This role is an entry point into the SRE team. You'll work directly alongside senior engineers, learning how we operate production environments, instrument systems with Datadog, and respond to incidents. From the start you’ll contribute to real work, monitoring customer environments, writing runbooks, supporting infrastructure changes, with progressively more ownership as your confidence and knowledge grows.
Responsibilities
- Monitor customer AWS and Azure environments using Datadog, learning to triage alerts, identify signal from noise, and escalating with context.
- Support incident response workflows alongside senior engineers, contributing to post‑mortem documentation and remediation tracking.
- Assist with Datadog onboarding and instrumentation for new customers: agents, integrations, dashboards, monitors, and log pipelines.
- Support infrastructure‑as‑code work (Terraform) for provisioning and configuration changes across customer accounts, under senior review.
- Write and maintain runbooks and operational documentation, clear, accurate, and usable by anyone on the team at 3 am.
- Participate in proactive reliability reviews: alert tuning, capacity checks, dependency mapping, with guidance from senior engineers.
- Contribute to internal tooling and AI‑assisted automation initiatives as part of the wider engineering team.
- Communicate directly with customers on day‑to‑day operational queries with a professional, calm, and clear style.
Qualifications – Must Have
- A degree in Computer Science, Software Engineering, or a related technical discipline or equivalent demonstrable self‑taught fundamentals.
- Comfort with scripting in Bash, Python, or similar; you’ve automated something, even if small.
- Understanding of core observability concepts: what metrics, logs, and traces are and what they tell you.
- Awareness of cloud fundamentals; you know what EC2, S3, VPCs, and load balancers do, even without production experience.
- Clear written and verbal communication; you’ll be in customer‑facing situations from early on.
- Right to work in the UK without sponsorship.
Qualifications – Nice to Have
- Any hands‑on Datadog experience, trial, personal project, or university lab.
- Terraform or any infrastructure‑as‑code exposure.
- Docker or Kubernetes, even containerising a personal project counts.
- A cloud certification (AWS Cloud Practitioner, Azure Fundamentals, or equivalent).
- Experience in a customer‑facing environment, even outside tech.
- Any personal projects involving monitoring, automation, or infrastructure.
Benefits
- 25 days holiday + bank holidays plus a paid day off in your birthday month, taken in the month it falls.
- Holiday grows with tenure: +1 day per year after your second work anniversary, up to 28 days total.
- Enhanced maternity pay: 26 weeks at your full basic salary.
- Enhanced paternity pay: 2 weeks at your full basic salary.
- Datadog, AWS, and Azure certifications paid by the company, contractual, not discretionary.

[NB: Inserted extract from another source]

DFT results

γ-Nb4N3(100) surface, 4.4 Å film by DFT-PBEsol → surface energy 1.77 J/m²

- AI tooling certifications also funded, staying current is part of the role.
- Flexible working requests from your first day of employment, statutory right, supported in full.
- Company‑provided laptop and peripherals, set up before you start.
- On‑call allowance (in addition to base salary): SREs join a shared rota, typically one week in five or six, reducing as the team grows. Paid £500 per on‑call week, which works out at roughly £5–6k a year on top of salary, varying with the rota size.
- Base salary DOE.
- Remote‑first. UK‑based, async‑friendly.
- Certs funded.
Tech Stack
- Datadog Core observability platform.
- AWS primary cloud, multi‑account.
- Azure secondary cloud workloads.
- Terraform infrastructure as code.
- GitHub Actions CI/CD pipelines.
- Python / Bash automation & tooling.